My name is Marta Velasco Velasco, one Velasco is from Colombia and the other from Spain.
Growing between two different cultures that at the same time have a lot in common awoke my curiosity for colonial history. It fascinates me how different cultures influence each other and how the sharing of material traditions enrich one to the other. I think history shapes our present and can inspire new stories.
Two years ago talking with my brother about African Wax and its Dutch-Indonesian origins, he told me about the history of nutmeg. The spice was once worth its weight in gold and the islands where it was originally Pulau Banda, allured all European empires. Its high value brought the Dutch to colonize Indonesia and the story continues… It caught me straight away and I felt the need to share it with everyone as it encapsulates so many key aspects of globalization, value, and post-colonialism.
I am driven by narrative, materiality, and making.
I use textiles, photography and set design to share stories of colonialism and their aftermath. Colonial history is usually very difficult and dark but as well sometimes full of beauty. It is about cultural and material exchange, routes of exploitation but at the same time about the creation of knowledge. My goal is to awaken curiosity about colonial history and spark debate about its representations. As well, through material choices, I hope to raise questions about material value and sustainability. I believe in the potential of design and making to tell engaging stories that connect with people.

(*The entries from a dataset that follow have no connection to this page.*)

Relaxed structures from a DFT study of interstitial Cr in Ge4Se3S (P-1)

They can include metastable forms and reference structures, such as a clean host or a free molecule. Learned potentials proposed many of the starting structures, and made any amorphous part.

A periodic cell (CrGe32S8Se24, atomic moments summing to 3.3 μB), relaxed in r2SCAN+rVV10:
65
Lattice="-11.7588 0.0165 -0.0215 3.5389 -2.9523 -10.8487 -3.7098 -11.5476 0.0072" pbc="T T T"
Ge -5.921 -13.456 -9.58
Ge -11.821 -13.428 -9.536
Ge -9.348 -10.539 -9.458
Ge -6.937 -7.675 -9.515
Ge -1.071 -7.733 -9.529
Ge -4.559 -4.81 -9.499
Ge -3.446 -10.604 -9.424
Ge 1.39 -4.814 -9.413
Se -8.425 -13.801 -9.293
Se -1.134 -5.196 -9.31
Se -5.967 -10.954 -9.199
Se -0.101 -10.926 -9.166
Se -3.574 -8.072 -9.198
Se -9.446 -8.022 -9.173
Se -7.021 -5.166 -9.155
Se -2.538 -13.828 -9.147
S -8.877 -10.937 -7.067
S -3.982 -5.211 -7.11
Se -1.75 -2.341 -7.052
S -3 -10.929 -7.028
Se -6.527 -8.054 -6.996
Se -0.68 -8.019 -7
S -10.018 -5.128 -7.043
Se -7.667 -2.213 -7.002
Ge -8.938 -13.283 -6.866
Ge -1.515 -4.912 -6.818
Ge -6.465 -10.59 -6.699
Ge -12.378 -10.535 -6.682
Ge -4.016 -7.646 -6.671
Ge -9.94 -7.52 -6.668
Ge -2.938 -13.332 -6.622
Ge -7.592 -4.742 -6.57
Cr -3.759 -3.327 -5.547
Ge -5.873 -4.069 -4.325
Ge -10.249 -9.733 -4.13
Ge -4.341 -9.72 -4.096
Ge -7.892 -6.961 -4.121
Ge -2.054 -6.889 -4.052
Ge -9 -1.157 -4.115
Ge 0.307 -3.876 -4.013
Ge -2.98 -1.205 -3.998
Se -10.175 -12.267 -3.865
Se -5.403 -6.534 -3.87
Se -4.207 -12.232 -3.776
S -7.87 -9.378 -3.78
S -1.978 -9.323 -3.759
Se -11.312 -6.432 -3.826
S -8.973 -3.533 -3.776
S -2.5 -3.555 -3.609
Se -5.907 -3.604 -1.805
Se -10.767 -9.337 -1.642
Se -4.901 -9.334 -1.612
Se -2.479 -6.484 -1.555
Se -8.357 -6.437 -1.639
Se -3.534 -0.69 -1.559
Se -9.384 -0.644 -1.621
Se -11.713 -3.593 -1.49
Ge -13.281 -9.661 -1.414
Ge -7.415 -9.7 -1.41
Ge -8.444 -3.881 -1.447
Ge -6.035 -1.113 -1.387
Ge -10.85 -6.801 -1.341
Ge -4.998 -6.797 -1.343
Ge -0.097 -1.079 -1.252
Ge -2.508 -3.954 -1.247

A periodic cell (CrGe32S8Se24, atomic moments summing to 3.3 μB), relaxed in r2SCAN+rVV10:
65
Lattice="-11.7588 0.0165 -0.0215 3.5389 -2.9523 -10.8487 -3.7098 -11.5476 0.0072" pbc="T T T"
Ge -7.002 -7.593 -9.625
Ge -5.872 -13.479 -9.506
Ge -1.16 -7.599 -9.528
Ge -11.713 -13.413 -9.433
Ge -9.285 -10.538 -9.418
Ge -3.34 -10.513 -9.405
Ge -4.54 -4.758 -9.38
Ge 1.327 -4.747 -9.418
Se -5.862 -10.921 -9.32
Se -9.502 -7.993 -9.301
Se -7.05 -5.112 -9.183
Se -8.379 -13.768 -9.141
Se -2.477 -13.78 -9.134
Se -0.01 -10.896 -9.106
Se -3.624 -7.994 -9.127
Se -1.192 -5.095 -9.144
Se -6.539 -8.04 -7.06
S -2.966 -10.892 -7.013
S -8.729 -10.822 -7.005
Se -0.669 -7.952 -6.995
S -9.962 -5.14 -7.026
S -4.104 -5.08 -6.974
Se -1.742 -2.175 -6.997
Ge -10.002 -7.478 -6.896
Se -7.623 -2.169 -6.929
Ge -6.262 -10.602 -6.841
Ge -8.82 -13.301 -6.573
Ge -2.935 -13.297 -6.628
Ge -12.351 -10.483 -6.627
Ge -7.576 -4.756 -6.597
Ge -1.722 -4.707 -6.63
Ge -4.042 -7.481 -6.546
Cr -8.446 -8.85 -5.429
Ge -7.997 -6.589 -4.256
Ge -12.773 -12.637 -4.075
Ge -10.512 -9.749 -4.142
Ge -2.06 -6.952 -4.068
Ge -5.377 -4 -4.133
Ge 0.363 -3.912 -4.081
Ge -6.901 -12.588 -4.028
Ge -4.461 -9.704 -4.045
Se -11.314 -6.444 -3.855
Se -10.245 -12.232 -3.805
Se -4.362 -12.241 -3.792
S -7.237 -9.914 -3.829
Se -5.453 -6.528 -3.841
S -3.036 -3.655 -3.759
S -9.005 -3.485 -3.784
S -1.919 -9.349 -3.75
Se -8.368 -6.439 -1.751
Se -10.683 -9.319 -1.695
Se -2.476 -6.504 -1.586
Se -6.008 -3.573 -1.646
Se -11.884 -3.542 -1.612
Se -9.45 -0.643 -1.58
Ge -7.33 -9.758 -1.477
Se -4.77 -9.38 -1.514
Se -3.533 -0.788 -1.499
Ge -13.247 -9.641 -1.424
Ge -10.837 -6.797 -1.374
Ge -8.524 -3.908 -1.439
Ge -2.662 -3.94 -1.427
Ge -4.97 -6.858 -1.305
Ge -6.061 -1.064 -1.279
Ge -0.2 -1.02 -1.286

A periodic cell (CrGe32S8Se24, charge +1, atomic moments summing to 3.9 μB), relaxed in r2SCAN+rVV10:
65
Lattice="-11.7588 0.0165 -0.0215 3.5389 -2.9523 -10.8487 -3.7098 -11.5476 0.0072" pbc="T T T"
Ge -7.006 -7.608 -9.6
Ge -5.861 -13.474 -9.501
Ge -11.723 -13.442 -9.46
Ge -1.18 -7.602 -9.548
Ge 1.294 -4.744 -9.454
Ge -9.283 -10.549 -9.421
Ge -3.346 -10.517 -9.402
Ge -4.537 -4.753 -9.375
Se -5.862 -10.922 -9.307
Se -9.514 -8 -9.32
Se -7.061 -5.119 -9.16
Se -8.373 -13.764 -9.135
Se -2.487 -13.779 -9.144
Se -0.005 -10.923 -9.113
Se -3.641 -7.994 -9.134
Se -1.219 -5.101 -9.148
Se -6.549 -8.05 -7.05
S -9.996 -5.133 -7.066
S -2.961 -10.9 -7.011
S -8.729 -10.837 -7.005
Se -0.684 -7.962 -7.012
S -4.116 -5.076 -6.987
Se -1.743 -2.173 -6.995
Ge -10.027 -7.467 -6.944
Se -7.617 -2.228 -6.95
Ge -6.268 -10.61 -6.833
Ge -12.356 -10.485 -6.655
Ge -7.604 -4.768 -6.668
Ge -2.937 -13.311 -6.636
Ge -4.04 -7.478 -6.574
Ge -1.725 -4.705 -6.631
Ge -5.097 -1.781 -6.597
Cr -8.506 -8.842 -5.456
Ge -7.87 -6.647 -4.174
Ge -10.561 -9.799 -4.142
Ge -2.035 -6.961 -4.076
Ge -5.379 -3.925 -4.121
Ge 0.369 -3.929 -4.069
Ge -9.071 -1.134 -4.078
Ge -6.903 -12.561 -4.016
Ge -4.449 -9.691 -4.043
Se -10.261 -12.253 -3.804
Se -4.372 -12.225 -3.804
S -7.277 -9.777 -3.782
Se -11.299 -6.453 -3.848
Se -5.399 -6.469 -3.828
S -3.044 -3.58 -3.766
S -8.991 -3.539 -3.779
S -1.892 -9.355 -3.746
Se -10.666 -9.342 -1.684
Se -8.323 -6.466 -1.704
Se -2.457 -6.474 -1.596
Se -6.001 -3.557 -1.631
Se -11.895 -3.53 -1.611
Se -9.455 -0.664 -1.582
Se -4.752 -9.361 -1.514
Se -3.547 -0.753 -1.497
Ge -13.233 -9.661 -1.415
Ge -7.31 -9.731 -1.409
Ge -10.82 -6.82 -1.376
Ge -8.504 -3.919 -1.425
Ge -2.664 -3.917 -1.426
Ge -4.935 -6.842 -1.276
Ge -6.072 -1.04 -1.267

Pulau Banda is inspired by the story of nutmeg, the spice was once considered the “Holy Grail of Spices”, it was a symbol of luxury and prestige. Until the 19th-century, the world’s only source of nutmeg was the Banda Islands — a tiny archipelago in today’s Indonesia— imagined by Europeans as a luxuriant tropical Eden.
In the 17th-century the Dutch controlled all the islands except one, Run, an islet claimed by the English. In their urge to keep the nutmeg monopoly, the Dutch agreed to cede Manhattan (back then called New Amsterdam) to the English in return for Run. After this hype, the spice started losing its value and Banda got forgotten.

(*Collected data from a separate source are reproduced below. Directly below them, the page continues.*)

Lattice="19.7233 0 0 -9.8616 17.0809 0 0 0 19" pbc="T T F"
Se -8.142 16.072 6.721
Se 4.855 16.072 6.721
Se 8.218 16.181 6.733
Se 0.004 1.941 6.775
Se 3.293 1.915 6.807
Se 6.58 1.909 6.82
Se 9.857 1.909 6.82
Se 13.144 1.915 6.807
Se 16.433 1.94 6.776
Se 4.936 4.765 6.844
Se 8.218 4.768 6.844
Se 11.501 4.765 6.844
Se -4.933 10.421 6.848
Se -1.643 10.414 6.846
Se 1.647 10.421 6.848
Se -6.567 13.259 6.818
Se -3.281 13.261 6.821
Se -0.006 13.261 6.821
Se 3.28 13.259 6.818
Se -4.903 16.118 6.798
Se -1.644 16.123 6.811
Se 1.616 16.118 6.798
Se -1.643 4.741 6.856
Se 1.655 4.737 6.855
Se 14.782 4.737 6.855
Se -3.291 7.576 6.86
Se 0.004 7.576 6.86
Se 3.297 7.598 6.862
Se 6.58 7.615 6.863
Se 9.857 7.614 6.863
Se 13.14 7.598 6.861
Se 4.95 10.458 6.858
Se 8.218 10.466 6.863
Se 11.486 10.457 6.858
Se 6.627 13.336 6.86
Se 9.81 13.336 6.861
W 0.081 0.003 8.353
W 16.356 0.002 8.353
W -6.558 17.076 8.436
W 3.271 17.076 8.436
W 6.581 -0.002 8.471
W 1.64 2.808 8.482
W 4.934 2.85 8.485
W 11.503 2.85 8.485
W 14.797 2.807 8.482
W 18.08 2.821 8.492
W 8.218 2.855 8.488
W 0.003 5.674 8.519
W 3.294 5.693 8.517
W 6.577 5.705 8.513
W 9.86 5.705 8.513
W 13.143 5.692 8.517
W 16.434 5.673 8.519
W -1.643 8.524 8.518
W 1.646 8.532 8.519
W 14.791 8.532 8.519
W 4.937 8.558 8.523
W 8.218 8.566 8.527
W 11.5 8.558 8.523
W -6.573 11.387 8.504
W -3.286 11.376 8.5
W -0.001 11.376 8.5
W 3.286 11.387 8.505
W 6.589 11.431 8.518
W 9.848 11.43 8.517
W -8.208 14.24 8.463
W -4.923 14.226 8.471
W -1.644 14.226 8.479
W 1.636 14.226 8.471
W 4.921 14.239 8.463
W 8.218 14.425 8.525
W -0.006 17.079 8.471
Se 3.299 1.867 10.131
Se 6.577 1.891 10.141
Se 9.86 1.891 10.141
Se 13.138 1.867 10.131
Se -6.573 13.299 10.141
Se -3.287 13.287 10.146
Se -0.001 13.287 10.146
Se 3.286 13.299 10.141
Se -8.204 16.132 10.091
Se -4.933 16.131 10.121
Se -1.644 16.129 10.135
Se 1.646 16.131 10.121
Se 4.917 16.131 10.091
Se -0.04 1.838 10.202
Se 16.477 1.838 10.202
Se -1.643 4.719 10.17
Se 1.65 4.705 10.163
Se 4.937 4.735 10.168
Se 8.219 4.743 10.167
Se 11.5 4.735 10.167
Se 14.787 4.705 10.163
Se -3.289 7.576 10.18
Se 0.003 7.576 10.18
Se 3.294 7.593 10.181
Se 6.577 7.604 10.183
Se 9.86 7.604 10.183
Se 13.143 7.593 10.181
Se -4.93 10.441 10.17
Se -1.644 10.433 10.167
Se 1.643 10.441 10.17
Se 4.941 10.474 10.176
Se 8.218 10.481 10.186
Se 11.496 10.474 10.176
Se 6.598 13.388 10.154
Se 9.839 13.388 10.153
W 8.219 16.854 10.275
Se 8.218 15.775 12.279

A slab (Se72W37, charge +1, net moment 1 μB), relaxed in HSE06:
109
Lattice="19.7233 0 0 -9.8616 17.0809 0 0 0 19" pbc="T T F"
Se 0.004 2.159 7.697
Se -6.343 13.152 7.697
Se 6.351 13.151 7.697
Se 3.296 1.93 7.842
Se 6.584 1.899 7.842
Se 9.866 1.901 7.835
Se 13.148 1.899 7.843
Se 16.436 1.931 7.842
Se 8.227 4.739 7.834
Se 11.505 4.739 7.834
Se -1.66 4.821 7.833
Se 1.669 4.821 7.833
Se 4.946 4.753 7.833
Se 14.786 4.753 7.833
Se -3.273 7.595 7.825
Se 0.004 7.611 7.828
Se 3.282 7.595 7.825
Se 6.574 7.574 7.832
Se 9.866 7.583 7.842
Se 13.157 7.574 7.833
Se -4.869 10.379 7.833
Se -1.621 10.425 7.828
Se 1.629 10.425 7.828
Se 4.877 10.378 7.833
Se 8.194 10.414 7.842
Se 11.537 10.414 7.842
Se -3.205 13.262 7.833
Se 0.004 13.272 7.825
Se 3.213 13.262 7.833
Se -4.894 16.117 7.842
Se -1.625 16.133 7.833
Se 1.633 16.133 7.833
Se 4.902 16.116 7.842
Se 9.865 13.239 7.868
Se -8.176 16.153 7.869
Se 8.184 16.152 7.868
W 3.357 0.036 9.5
W 9.866 0.006 9.5
W 16.375 0.036 9.5
W 0.004 0.538 9.5
W 8.228 2.847 9.5
W 11.504 2.847 9.5
W -1.626 2.939 9.5
W 1.635 2.939 9.5
W 4.939 2.866 9.5
W 14.793 2.866 9.5
W -3.303 5.725 9.5
W 0.004 5.738 9.5
W 3.312 5.725 9.5
W 6.586 5.687 9.5
W 9.866 5.685 9.5
W 13.146 5.687 9.5
W -4.908 8.504 9.5
W -1.634 8.541 9.5
W 1.643 8.541 9.5
W 4.916 8.504 9.5
W 8.206 8.523 9.5
W 11.526 8.523 9.5
W -6.482 11.349 9.5
W 6.491 11.348 9.5
W 9.866 11.309 9.5
W -3.243 11.361 9.5
W 0.004 11.379 9.5
W 3.251 11.361 9.5
W -7.746 13.961 9.5
W 7.754 13.961 9.5
W -4.852 14.174 9.5
W -1.6 14.232 9.5
W 1.608 14.232 9.5
W 4.86 14.173 9.5
W 9.866 15.18 9.5
W -3.262 17.071 9.5
W 3.271 17.071 9.5
Se 9.866 13.239 11.131
Se -8.176 16.152 11.132
Se 8.184 16.151 11.132
Se 3.296 1.93 11.158
Se 6.584 1.899 11.158
Se 9.866 1.901 11.166
Se 13.148 1.898 11.158
Se 16.436 1.93 11.158
Se 8.227 4.74 11.166
Se 11.505 4.74 11.166
Se -1.66 4.821 11.167
Se 1.669 4.821 11.167
Se 4.946 4.753 11.167
Se 14.786 4.753 11.168
Se -3.274 7.595 11.176
Se 0.004 7.611 11.173
Se 3.282 7.595 11.175
Se 6.575 7.574 11.167
Se 9.866 7.583 11.158
Se 13.157 7.574 11.167
Se -4.869 10.379 11.167
Se -1.621 10.425 11.173
Se 1.629 10.425 11.173
Se 4.878 10.378 11.167
Se 8.194 10.414 11.158
Se 11.537 10.414 11.158
Se -3.205 13.262 11.167
Se 0.004 13.272 11.176
Se 3.213 13.262 11.167
Se -4.894 16.117 11.158
Se -1.625 16.133 11.168
Se 1.633 16.133 11.168
Se 4.903 16.116 11.158
Se 0.004 2.158 11.303
Se -6.343 13.151 11.303
Se 6.351 13.151 11.303

A slab (Se72W37, charge -2), relaxed in HSE06:
109
Lattice="19.7233 0 0 -9.8616 17.0809 0 0 0 19" pbc="T T F"
Se -1.668 5.013 7.731
Se 1.669 5.013 7.731
Se -4.736 16.02 7.733
Se 4.738 16.02 7.733
Se 6.554 1.891 7.841
Se 9.862 1.906 7.839
Se 13.17 1.891 7.841
Se 0.001 2.195 7.822
Se 8.207 4.738 7.845
Se 11.518 4.738 7.845
Se 6.576 7.584 7.836
Se 9.862 7.577 7.839
Se 13.149 7.585 7.836
Se -3.304 7.693 7.823
Se 3.305 7.692 7.823
Se -4.925 10.446 7.831
Se 4.926 10.446 7.83
Se 8.209 10.417 7.843
Se 11.516 10.417 7.843
Se -1.633 10.484 7.815
Se 1.634 10.484 7.814
Se -6.516 13.246 7.826
Se -3.235 13.246 7.829
Se 3.236 13.246 7.828
Se 6.517 13.246 7.826
Se 9.862 13.238 7.843
Se 0 13.289 7.823
Se -1.603 16.122 7.833
Se 1.604 16.122 7.833
Se 3.193 1.822 7.921
Se 16.532 1.822 7.921
Se 4.898 4.746 7.856
Se 14.827 4.746 7.856
Se 0 7.718 7.852
Se -8.114 16.027 7.871
Se 8.115 16.027 7.871
W 9.862 0.004 9.5
W 1.317 0.788 9.5
W 18.408 0.788 9.5
W 4.907 2.824 9.5
W 8.209 2.837 9.5
W 11.515 2.837 9.5
W 14.818 2.824 9.5
W -1.653 3.313 9.5
W 1.655 3.313 9.5
W 6.56 5.695 9.5
W 9.862 5.683 9.5
W 13.164 5.695 9.5
W -3.263 5.833 9.5
W 0.001 5.819 9.5
W 3.264 5.832 9.5
W 8.216 8.521 9.5
W 11.509 8.521 9.5
W -4.945 8.57 9.5
W -1.667 8.639 9.5
W 1.668 8.639 9.5
W 4.947 8.57 9.5
W -6.543 11.374 9.5
W -3.264 11.376 9.5
W 0.001 11.412 9.5
W 3.265 11.376 9.5
W 6.545 11.374 9.5
W 9.862 11.355 9.5
W 8.173 14.102 9.5
W 11.551 14.102 9.5
W -4.839 14.196 9.5
W -1.617 14.22 9.5
W 1.618 14.22 9.5
W 4.84 14.196 9.5
W -6.241 16.796 9.5
W 6.242 16.796 9.5
W -3.239 17.039 9.5
W 3.24 17.039 9.5
Se 3.193 1.822 11.079
Se 16.532 1.822 11.079
Se 4.897 4.746 11.144
Se 14.827 4.746 11.144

‘Pulau Banda’ is a collection of textiles, wall hangs and an artist book inspired by this story and influenced by contemporary Indonesia. It uses the narrative potential of textiles, long forgotten by most of the western people but beautifully preserved in every day of African and Asian cultures.
The work integrates silk, bamboo, and recycled plastic to comment on changes of material value; while transporting us to the islands through colour, patterns and materiality. The fabrics are hand dyed and hand screen printed with innovative processes developed while doing my MA at the Royal College of Art in London. The recycled plastic pieces are laser cut, digitally printed and embellished with foils.
The ‘Pulau Banda’ book amalgamates images from the initial archival research, photography from my own trip to the Spice Islands and a vision of a Bandarian bringing the fabrics to live. It plays with fact, fiction and storytelling to represent the archipelago’s rich world and complex history.
I think that in the screen era where we live over saturated with decontextualized images, we crave engaging stories that can catch us for longer than a blink. As well there is the need to touch those stories and feel the materials and textures they are made of, not just the colours and shapes.
Interview with Marta Velasco Velasco.
Trends: Experienced Narratives.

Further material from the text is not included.